The woman pulled her dog up smartly. She called out commands, but her dog continued lunging at the other dog and barking. The guy just kept hanging on to the leash while his dog kept after her dog. The woman quickly figured out the guy wasn’t able or willing to pull in his dog, so she maneuvered her dog back, then out further in the street, and around him. She’d negotiated this maneuver successfully and was down the street some ten yards or so when the guy lying across the sidewalk yelled “Get your damn dog outa here! Get that damn dog offa the street! He don’t belong here!” She stopped, turned toward him with an expression that even with sunglasses you could see was gonna blowtorch him off the planet, paused. I think she must have realized he was descumpuesto and had the good sense to resume her walk down the street without responding. The crowd of us watched this whole scene play out in silence.

Shortly afterwards, the same voice yelled, “You gotta cut that ____ out, y’hear?” The bald guy was sitting up, legs scissored out, the dog standing between the blades wagging his tail. “You gotta cut that ____ out right now!” he yelled at the dog’s face. The dog looked delighted to be getting so much of his master’s attention.

When the bus came, a long line of us boarded. It was standing room only this morning. As the last person boarded, the bald guy jumped to his feet and moved through the open doors with his dog.

“You can’t bring that dog on the bus,” the driver told him. The bald guy argued. The bus driver was unrelenting. The bald guy pleaded. He said it was just for a few blocks. The other drivers always let him ride with his dog. The driver held fast. The bald guy was sweating. He stuck a dollar in the fare box. The driver told him he’d just lost a dollar because he couldn’t bring the dog on the bus and he couldn’t get the dollar back out of the fare box. More arguing, more pleading. The rest of us were riveted, but were also wondering what it was going to take to get this guy off the bus and get us moving. The driver must have been wondering the same thing. He finally relented.

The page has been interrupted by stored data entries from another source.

# Output of a DFT surrogate for real and hypothetical materials (not simulated directly)

Formula & Space group & Functional & Result \\
\hline
TlIn2I3 & P-3m1 & ML-r2SCAN+rVV10 shifted to the HSE06 gap & refractive index at 589 nm 3.00 \\
Zr2RuGa & P6_3/mmc & ML-DFT (r2SCAN) & reflectance (450 nm) 51.1 % \\
Ir2O(SO4)2 & P4_12_12 & ML-DFT (r2SCAN) & largest thickness coupling k2 0.06 % \\
BaRu5Ga4 & P4/mmm & ML-DFT (r2SCAN) & elastic constant (C13) 90 GPa \\
C9H14AgNb3O5 & P-1 & ML-r2SCAN + SOC & conduction spin splitting 0.0 meV \\
Mg2Rh3Al5 & C2/c & ML-DFT (r2SCAN) & interband ε2 (2 eV) 16.2 \\
Ca2SnAs2Se6 & P-3 & ML-hybrid DFT (HSE06) & predicted band gap with spin-orbit coupling 1.18 eV \\
C10H5ClF2N2OS & P-1 & ML-r2SCAN + SOC & valence spin splitting 0.00 meV \\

The guy and his dog worked their way through the standing passengers to the back door area. Nobody said anything for a while. Then one of the guys up on the back platform said, “You’re lucky the driver wasn’t a hard-ass.” The guy next to me reached out and petted the dog. The dog wandered up the steps of the platform and started sniffing one of the passengers. He stood up and said to the bald guy, “Get that dog out of my face right now.” His voice was angry and it meant business. He was a late middle-aged black guy. Scenes of Birmingham and Selma flickered black and white through my mind, and I couldn’t help wondering if I were seeing a personal or cultural response to being at the business end of a white man’s dog. The dog must have sensed the situation because he returned to the bald guy on his own. True to his word, they got off a couple of stops later.

The bus conversation came alive after that. “I’m sure there’s a law that says you can’t bring a dog on the bus.” “Think of the liability if that dog had bitten somebody.” And so forth. I got to the office thinking I’d’ve been more relaxed listening to NPR and fighting the traffic this morning.